Extract to read —
Reputation: 11
I am working on the 20newsgroup dataset using Python. After using CountVectorizer on it and then using the gensim api for augmented term frequency. I tried fitting it but am getting this error.
Here is my code:
from sklearn.feature_extraction.text import CountVectorizer
cv = CountVectorizer(max_features=2000)
from sklearn.datasets import fetch_20newsgroups
twenty_train = fetch_20newsgroups(subset='train', shuffle=True)
X_train_counts = count_vect.fit_transform(twenty_train.data)
from gensim.sklearn_api import TfIdfTransformer
model = TfIdfTransformer(smartirs='atn')
tfidf_aug = model.fit_transform(X_train_counts())
After running the above code I get this error:
TypeError: sparse matrix length is ambiguous; use getnnz() or shape[0]
After using getnz() at the end like this.
tfidf_aug = model.fit_transform(X_train_counts().getnnz())
I get this error:
TypeError: 'int' object is not iterable
Upvotes: 1
Views: 263
Reputation: 16966
The input for TfidfTransformer has to be iterator of (int,int) as mentioned here. Hence you have to process the sparse matrix, before it to gensim model.
Try this
from sklearn.datasets import fetch_20newsgroups
twenty_train = fetch_20newsgroups(subset='train', shuffle=True)
from gensim.sklearn_api import TfIdfTransformer
from sklearn.feature_extraction.text import CountVectorizer
cv = CountVectorizer(max_features=2000)
X_train_counts = count_vect.fit_transform(twenty_train.data)
model = TfIdfTransformer(smartirs='atn')
tfidf_aug = model.fit_transform([[(i,j) for i,j in zip(a.data,a.indices)] for a in X_train_counts ])
Upvotes: 1

What is required — In the forum thread about using gensim's TfIdfTransformer on the 20newsgroup dataset, what value is max_features set to when CountVectorizer is created?

Source data —
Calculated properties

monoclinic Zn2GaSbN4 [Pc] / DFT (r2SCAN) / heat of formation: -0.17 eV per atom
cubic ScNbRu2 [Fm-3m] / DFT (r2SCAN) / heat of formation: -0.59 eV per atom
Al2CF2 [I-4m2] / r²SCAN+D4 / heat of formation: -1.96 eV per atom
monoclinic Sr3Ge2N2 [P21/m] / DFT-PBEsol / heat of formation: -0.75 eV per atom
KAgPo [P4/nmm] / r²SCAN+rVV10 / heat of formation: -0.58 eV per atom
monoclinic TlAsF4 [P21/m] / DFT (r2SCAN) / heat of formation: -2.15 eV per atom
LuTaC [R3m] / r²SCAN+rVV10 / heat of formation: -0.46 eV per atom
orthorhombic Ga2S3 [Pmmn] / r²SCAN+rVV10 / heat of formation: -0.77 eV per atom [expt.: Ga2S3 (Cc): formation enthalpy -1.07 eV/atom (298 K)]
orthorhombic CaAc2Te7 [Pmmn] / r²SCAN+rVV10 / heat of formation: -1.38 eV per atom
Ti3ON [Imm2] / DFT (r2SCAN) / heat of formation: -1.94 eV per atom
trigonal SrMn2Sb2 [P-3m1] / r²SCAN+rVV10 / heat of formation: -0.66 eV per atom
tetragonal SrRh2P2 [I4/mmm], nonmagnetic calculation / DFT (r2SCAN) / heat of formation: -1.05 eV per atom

Response to the task — 2000